From 40 Years to China’s New Era VI: Required Governance Reform
Updated 15:30, 30-Nov-2018
By Robert Lawrence Kuhn
["china"]
03:44
I'm Robert Lawrence Kuhn and here's what I'm watching:
In this 40th year of China's reform and opening up, governance reform — economic reform could not have worked without governance reform. What lessons were learned? What challenges lie ahead? 
The road to reform was long and winding. Resisting reforms is a universal principle, and, in China's case, there was also ideological inertia — which is why governance reform was essential. 
Governance reform in China is not as many foreigners imagine it should be. It is not Western-style, multi-party democracy. Rather, governance reform here is expansive — encompassing institutional efficiency, rule of law, greater checks and balances within the inner-party system, public transparency such as in the promotion of officials, and the solicitation of citizen input, especially online. 
The goal of governance reform is to support economic reform and social development. Take three topics, each, as they say, sensitive — Market vs. government: what is the optimum balance? Rule of law: How serious is leadership? Role of the Party: How does the CPC exercise leadership? Governance reform means that the Chinese government is becoming more of a regulator, less of a decider — and now that the market can play a “decisive role”, this transition is accelerating.
In China socialist system, how to balance market and government has been a perennial issue. Better, I suggest, is how to optimize. What is optimum is often what is balanced, but not always. Rule of Law is not a concept that is rooted in Chinese culture. It was in 1997 that the CPC, for the first time, elevated Rule of Law to national imperative, setting the goal to "build a socialist country with Rule of Law". 

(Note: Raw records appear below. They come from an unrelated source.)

Computed values

crystal, space group, system, theory, remark, result
Ni2Ca2O5, P4/mmm, -, HSE, doubtful, computed smallest direct gap 0.962 eV
In2Cu2S3Te, C2, -, HSE, -, computed smallest direct gap 1.177 eV
In4Hf2GeO12, P1, -, SCAN, -, computed smallest direct gap 2.852 eV
GaIn7Se4S4, P3m1, -, PBEsol+D3(BJ), -, computed smallest direct gap 0.527 eV
Sc8Te3Se9, C2, ε_biax = +3% in the (010) plane, r²SCAN, -, computed smallest direct gap 0.798 eV
SnGe4S3Te2, R3m, -, HSE, -, computed smallest direct gap 0.895 eV
Al2NP, Pmma, -, MN12-SX, -, computed smallest direct gap 1.378 eV
Cd2BeSe2Te, P3m1, in the BeZn2Se2Te lattice, r²SCAN, -, computed smallest direct gap 1.928 eV
CdMgTe2, Amm2, "ε = +3% along [010], all other strain components zero", WC, -, computed smallest direct gap 1.166 eV
TaLu2LaO7, Cmcm, -, r2SCAN0, -, computed smallest direct gap 6.426 eV; median energy of the optical transitions 11.85 eV
TiZnCu2S2Se2, Fmm2, -, HSE, -, computed smallest direct gap 1.616 eV; hole mass (harmonic mean over directions) 0.839 m_e
CIF3, Cmc21, -, RS-DDH, -, computed smallest direct gap 6.750 eV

Rule of Law is being strengthened in today's China — although issues remain, such as whether occasional interventions to achieve the so-claimed higher good of “rule of virtue” should ever supersede Rule of Law — and if it should, who makes that judgment? 
As for the CPC's role in governance, the reform trajectory has not been linear. Initially, the trend was toward greater separation between Party and government; recently, toward the Party's more direct leadership of government, in response to increasing domestic pressures, such as a slowing economy facing rising expectations. 
The challenge of increasing Party leadership is a natural tension between efficiency and productivity on the one hand, and checks and balances, on the other. Since reform and opening up began, China has conducted seven large-scale institutional reforms, streamlining bureaucracies, including a major one in March 2018. 
China says governance reform should be progressive, not radical; adaptive, not doctrinaire; rational, not intuitive; and orderly, not chaotic. Governance reform in China is a work in process.
 I'm keeping watch. I'm Robert Lawrence Kuhn.